* **ACTIONS TO TAKE**:
1. List every class name given in the parentheses of the two bulleted items that follow "Distance measures thus appear in pairs:" in the page on computing distances in Orange.
2. According to the page on computing distances in Orange, what is the distance between two unknown values for measures other than Euclidean and Relief?

* **DOCUMENT SECTION**:

Distance (distance)¶
The following example demonstrates how to compute distances between two instances:
import Orange
data = Orange.data.Table("iris")
#build a distance with a DistanceConstructor
measure = Orange.distance.Euclidean(data)
print "Distance between first two examples:", \
measure(data[0], data[1]) #use the Distance
A matrix with all pairwise distances can be computed with distance_matrix:
matrix = Orange.distance.distance_matrix(data)
print "Distance between first two examples:", \
matrix[0,1]
Unknown values are treated correctly only by Euclidean and Relief distance. For other measures, a distance between unknown and known or between two unknown values is always 0.5.
Computing distances¶
Distance measures typically have to be adjusted to the data. For instance, when the data set contains continuous features, the distances between continuous values should be normalized to ensure that all features have similar impats, e.g. by dividing the distance with the range.
Distance measures thus appear in pairs:
- a class that constructs the distance measure based on the data (subclass of DistanceConstructor, for example Euclidean), and returns is as
- a class that measures the distance between two instances (subclass of Distance, for example EuclideanDistance).

* **RECORDS SUPPLIED**:

Relaxed structures: P42/mnm TaO2(101) on P-62m CaP(10-10)

3 cells of TaO2(101) on 2 of CaP(10-10), with [10-1] along [0001]; the film is strained by +2.8% and −0.1% in the plane and −1.0% along its normal. The learned potential PET-MAD placed the film on the substrate, for up to three pairs of terminations. DFT then relaxed up to 6 Å on each side of the interface, with the rest of the substrate held and the rest of the film rigid, and the same atoms of each slab alone.

The interface (48 Ca, 60 O, 48 P and 30 Ta atoms), relaxed in r2SCAN+rVV10:
186
Lattice="5.7042 0 0 0 15.2519 0 0 0 50.4" pbc="T T F"
Ca 2.852 5.466 6.706
P 1.105 7.566 6.74
P 4.591 7.575 6.739
Ca 2.852 13.092 6.706
P 1.105 15.192 6.74
P 4.591 15.201 6.739
Ca 0.001 2.434 6.982
Ca 0.001 10.06 6.982
P 1.726 3.79 8.826
P 3.979 3.786 8.823
P 1.726 11.416 8.826
P 3.979 11.412 8.823
Ca 2.852 1.046 8.874
Ca 5.702 6.144 8.943
Ca 2.852 8.672 8.874
Ca 5.702 13.77 8.943
Ca 0 2.622 10.936
Ca 0 10.248 10.936
P 1.147 0 11.086
P 4.557 0 11.086
P 1.147 7.626 11.086
P 4.557 7.626 11.086
Ca 2.852 5.176 11.246
Ca 2.852 12.802 11.246
Ca 2.852 1.363 13.128
Ca 2.852 8.989 13.128
P 1.147 3.813 13.288
P 4.557 3.813 13.288
P 1.147 11.439 13.288
P 4.557 11.439 13.288
Ca 0 6.451 13.455
Ca 0 14.077 13.455
P 1.734 0 15.489
P 3.97 0 15.489
Ca 0 2.349 15.489
Ca 2.852 4.9 15.489
P 1.734 7.626 15.489
P 3.97 7.626 15.489
Ca 0 9.975 15.489
Ca 2.852 12.526 15.489
Ca 0 6.451 17.524
Ca 0 14.077 17.524
P 1.147 3.813 17.691
P 4.557 3.813 17.691
P 1.147 11.439 17.691
P 4.557 11.439 17.691
Ca 2.852 1.363 17.85
Ca 2.852 8.989 17.85
Ca 2.852 5.176 19.733
Ca 2.852 12.802 19.733
P 1.147 0 19.892
P 4.557 0 19.892
P 1.147 7.626 19.892
P 4.557 7.626 19.892
Ca 0 2.638 20.059
Ca 0 10.264 20.059
Ca 2.852 1.087 22.093
P 1.734 3.813 22.093
P 3.97 3.813 22.093
Ca 0 6.162 22.093
Ca 2.852 8.713 22.093
P 1.734 11.439 22.093
P 3.97 11.439 22.093
Ca 0 13.788 22.093
Ca 0 2.638 24.128
Ca 0 10.264 24.128
P 1.147 0 24.295
P 4.557 0 24.295
P 1.147 7.626 24.295
P 4.557 7.626 24.295
Ca 2.852 5.176 24.454
Ca 2.852 12.802 24.454
Ca 2.859 1.382 26.279
P 4.558 3.878 26.449
Ca 2.853 8.93 26.415
P 1.144 3.869 26.484
P 1.157 11.374 26.506
P 4.559 11.382 26.5
Ca 0.022 14.029 26.636
Ca 0.004 6.515 26.718
Ca 5.668 2.244 28.513
P 1.777 0.004 28.554
P 4.01 0.001 28.561
Ca 2.876 4.899 28.588
Ca 2.889 12.661 28.575
Ca 5.686 9.982 28.734
P 1.715 7.569 28.924
P 3.993 7.598 28.912
P 4.086 3.466 30.734
P 1.064 11.827 30.674
P 4.563 12.009 30.813
Ca 0.045 5.729 30.872
Ca 2.869 9.57 30.873
Ca 0.131 14.52 30.885
Ca 2.925 1.042 31.067
P 0.493 2.793 31.102
O 4.462 0.05 32.551
O 4.692 9.784 32.608
O 1.609 15.216 32.583
O 1.887 5.211 32.734
O 1.901 9.816 32.902
O 4.756 5.496 32.969
Ta 0.346 11.198 32.966
Ta 3.381 4.119 33.076
Ta 0.451 1.412 33.37
Ta 3.328 13.922 33.428
O 1.946 12.399 33.706
O 2.189 2.494 33.848
Ta 0.638 6.412 33.77
O 5.008 12.749 33.846
O 4.825 2.854 33.92
Ta 3.457 9.001 33.853
O 2.377 7.414 34.088
O 5.178 7.887 34.189
O 0.558 10.569 35.035
O 0.251 0.216 35.082
O 3.397 4.788 35.126
O 3.115 15.132 35.068
O 0.587 5.088 35.245
O 3.443 10.283 35.29
Ta 1.892 1.366 35.542
Ta 4.734 13.939 35.548
Ta 2.11 11.765 35.623
Ta 4.992 3.7 35.826
Ta 2.274 6.308 35.923
Ta 5.136 9.04 35.953
O 3.797 2.212 36.509
O 3.936 7.452 36.541
O 1.107 7.895 36.528
O 0.922 13.119 36.466
O 1.042 2.738 36.641
O 3.805 12.568 36.644
O 1.984 10.617 37.506
O 2.028 0.301 37.613
O 4.756 4.825 37.556
O 4.874 15.018 37.602
O 1.973 5.3 37.688
O 4.853 10.088 37.697
Ta 3.604 1.32 38.24
Ta 0.752 3.862 38.24
Ta 3.604 6.404 38.24
Ta 0.752 8.946 38.24
Ta 3.604 11.488 38.24
Ta 0.752 14.03 38.24
O 5.296 2.286 38.961
O 2.445 2.897 38.964
O 5.296 7.37 38.961
O 2.445 7.981 38.964
O 5.296 12.454 38.961
O 2.445 13.065 38.964
O 3.609 0.328 40.024
O 0.757 4.855 40.023
O 3.609 5.412 40.024
O 0.757 9.939 40.023
O 3.609 10.496 40.024
O 0.757 15.023 40.023
Ta 5.379 1.236 40.81
Ta 2.527 3.944 40.808
Ta 5.379 6.32 40.81
Ta 2.527 9.028 40.808
Ta 5.379 11.404 40.81
Ta 2.527 14.112 40.808
O 1.293 2.425 41.303
O 4.143 2.753 41.3
O 1.293 7.509 41.303
O 4.143 7.837 41.3
O 1.293 12.593 41.303
O 4.143 12.921 41.3
O 5.127 0.223 42.635
O 2.277 4.954 42.637
O 5.127 5.307 42.635
O 2.277 10.038 42.637
O 5.127 10.391 42.635
O 2.277 15.122 42.637
Ta 1.031 1.48 43.047
Ta 3.883 3.699 43.043
Ta 1.031 6.564 43.047
Ta 3.883 8.783 43.043
Ta 1.031 11.648 43.047
Ta 3.883 13.867 43.043
O 2.674 2.474 43.76
O 5.527 2.702 43.765
O 2.674 7.558 43.76
O 5.527 7.786 43.765
O 2.674 12.641 43.76
O 5.527 12.87 43.765

The strained slab of P42/mnm TaO2(101) alone (60 O and 30 Ta atoms), relaxed in r2SCAN+rVV10:
90
Lattice="5.7042 0 0 0 15.2519 0 0 0 24" pbc="T T F"
O 4.952 0.097 6.489
O 2.1 4.955 6.488
O 4.953 5.18 6.489
O 2.101 10.04 6.489
O 4.953 10.264 6.489
O 2.101 15.124 6.489
Ta 0.831 1.082 7.245
Ta 3.683 3.969 7.245
Ta 0.831 6.166 7.246
Ta 3.683 9.053 7.245
Ta 0.831 11.25 7.246
Ta 3.683 14.137 7.245
O 2.443 2.365 7.611
O 5.294 2.686 7.612
O 2.443 7.449 7.612
O 5.296 7.77 7.612
O 2.444 12.532 7.611
O 5.294 12.853 7.612
O 0.615 0.196 8.949
O 3.467 4.855 8.948
O 0.615 5.28 8.949
O 3.467 9.94 8.948
O 0.615 10.364 8.949
O 3.467 15.024 8.948
Ta 2.276 1.323 9.521
Ta 5.128 3.728 9.52
Ta 2.276 6.407 9.521
Ta 5.128 8.812 9.52
Ta 2.276 11.492 9.521
Ta 5.127 13.896 9.52
O 3.997 2.291 10.241
O 1.145 2.761 10.241
O 3.997 7.375 10.241
O 1.145 7.845 10.241
O 3.998 12.459 10.241
O 1.145 12.929 10.241
O 2.044 0.225 11.322
O 4.896 4.826 11.321
O 2.044 5.309 11.322
O 4.896 9.91 11.321
O 2.044 10.393 11.322
O 4.896 14.994 11.321
Ta 3.674 1.255 11.933
Ta 0.821 3.797 11.933
Ta 3.674 6.339 11.933
Ta 0.821 8.881 11.933
Ta 3.674 11.423 11.933
Ta 0.821 13.965 11.933
O 5.366 2.221 12.654
O 2.514 2.832 12.656
O 5.366 7.305 12.654
O 2.514 7.915 12.656
O 5.366 12.389 12.654
O 2.514 12.999 12.656
O 3.679 0.263 13.717
O 0.826 4.79 13.716
O 3.679 5.347 13.717
O 0.826 9.874 13.716
O 3.679 10.431 13.717
O 0.826 14.958 13.716
Ta 5.448 1.17 14.502
Ta 2.597 3.879 14.5
Ta 5.448 6.254 14.502
Ta 2.597 8.963 14.5
Ta 5.448 11.338 14.502
Ta 2.597 14.047 14.5
O 1.363 2.359 14.996
O 4.212 2.688 14.993
O 1.363 7.443 14.996
O 4.212 7.772 14.993
O 1.363 12.527 14.996
O 4.212 12.855 14.993
O 5.196 0.158 16.328
O 2.347 4.888 16.33
O 5.196 5.242 16.328
O 2.347 9.972 16.33
O 5.196 10.326 16.328
O 2.347 15.056 16.33
Ta 1.101 1.414 16.74
Ta 3.953 3.633 16.736
Ta 1.101 6.498 16.74
Ta 3.953 8.717 16.736
Ta 1.101 11.582 16.74
Ta 3.953 13.801 16.736
O 2.743 2.408 17.453
O 5.596 2.637 17.458
O 2.743 7.492 17.453
O 5.596 7.721 17.458
O 2.743 12.576 17.453
O 5.596 12.805 17.458
Relaxed crystal structures

Ca3Cu4 (R-3m), relaxed in r2SCAN:
{"group": "R-3m", "cell": {"a": 4.154, "c": 32.981}, "sites": [["Ca", "3a", 0, 0, 0], ["Ca", "6c", 0, 0, 0.1151], ["Cu", "6c", 0, 0, 0.3928], ["Cu", "6c", 0, 0, 0.2736]]}

Ti2Cu4Al (R-3m), relaxed in r2SCAN:
{"group": "R-3m", "cell": {"a": 4.215, "c": 18.178}, "sites": [["Al", "3a", 0, 0, 0], ["Cu", "6c", 0, 0, 0.1508], ["Cu", "6c", 0, 0, 0.2886], ["Ti", "6c", 0, 0, 0.4296]]}

Rh2Cu5 (R-3m), relaxed in r2SCAN:
{"group": "R-3m", "cell": {"a": 2.613, "c": 43.701}, "sites": [["Cu", "3a", 0, 0, 0], ["Rh", "6c", 0, 0, 0.1415], ["Cu", "6c", 0, 0, 0.2873], ["Cu", "6c", 0, 0, 0.4254]]}

Zr4Cu3 (R-3m), relaxed in r2SCAN:
{"group": "R-3m", "cell": {"a": 4.618, "c": 20.705}, "sites": [["Cu", "3a", 0, 0, 0], ["Zr", "6c", 0, 0, 0.1301], ["Zr", "6c", 0, 0, 0.2928], ["Cu", "6c", 0, 0, 0.4388]]}

Ti2Cu4Zn (R-3m), relaxed in r2SCAN:
{"group": "R-3m", "cell": {"a": 4.19, "c": 18.257}, "sites": [["Zn", "3a", 0, 0, 0], ["Cu", "6c", 0, 0, 0.153], ["Cu", "6c", 0, 0, 0.2901], ["Ti", "6c", 0, 0, 0.4296]]}

Zr2Cu4Zn (R-3m), relaxed in r2SCAN:
{"group": "R-3m", "cell": {"a": 4.204, "c": 20.835}, "sites": [["Zn", "3a", 0, 0, 0], ["Cu", "6c", 0, 0, 0.1713], ["Cu", "6c", 0, 0, 0.3015], ["Zr", "6c", 0, 0, 0.4292]]}

Zr2Cu5 (R-3m), relaxed in r2SCAN:
{"group": "R-3m", "cell": {"a": 4.16, "c": 21.033}, "sites": [["Cu", "3a", 0, 0, 0], ["Cu", "6c", 0, 0, 0.1724], ["Cu", "6c", 0, 0, 0.3025], ["Zr", "6c", 0, 0, 0.4285]]}

LiZr2Cu4 (R-3m), relaxed in r2SCAN:
{"group": "R-3m", "cell": {"a": 4.224, "c": 20.751}, "sites": [["Li", "3a", 0, 0, 0], ["Cu", "6c", 0, 0, 0.1732], ["Cu", "6c", 0, 0, 0.303], ["Zr", "6c", 0, 0, 0.4304]]}

Zr2Cu4Ga (R-3m), relaxed in r2SCAN:
{"group": "R-3m", "cell": {"a": 4.159, "c": 21.453}, "sites": [["Ga", "3a", 0, 0, 0], ["Cu", "6c", 0, 0, 0.1722], ["Cu", "6c", 0, 0, 0.3013], ["Zr", "6c", 0, 0, 0.4301]]}

Zr2Cu3Zn2 (R-3m), relaxed in r2SCAN:
{"group": "R-3m", "cell": {"a": 4.197, "c": 21.53}, "sites": [["Cu", "3a", 0, 0, 0], ["Zn", "6c", 0, 0, 0.1756], ["Cu", "6c", 0, 0, 0.3019], ["Zr", "6c", 0, 0, 0.4237]]}

Ca2LuCu4 (R-3m), relaxed in r2SCAN:
{"group": "R-3m", "cell": {"a": 4.163, "c": 31.702}, "sites": [["Lu", "3a", 0, 0, 0], ["Ca", "6c", 0, 0, 0.1121], ["Cu", "6c", 0, 0, 0.3848], ["Cu", "6c", 0, 0, 0.2817]]}

Ca2ZrCu4 (R-3m), relaxed in r2SCAN:
{"group": "R-3m", "cell": {"a": 4.17, "c": 30.864}, "sites": [["Zr", "3a", 0, 0, 0], ["Ca", "6c", 0, 0, 0.1099], ["Cu", "6c", 0, 0, 0.3801], ["Cu", "6c", 0, 0, 0.2865]]}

* **RESPONSES PER TASK**:
1. DistanceConstructor, Euclidean, Distance, EuclideanDistance

2. It is always 0.5.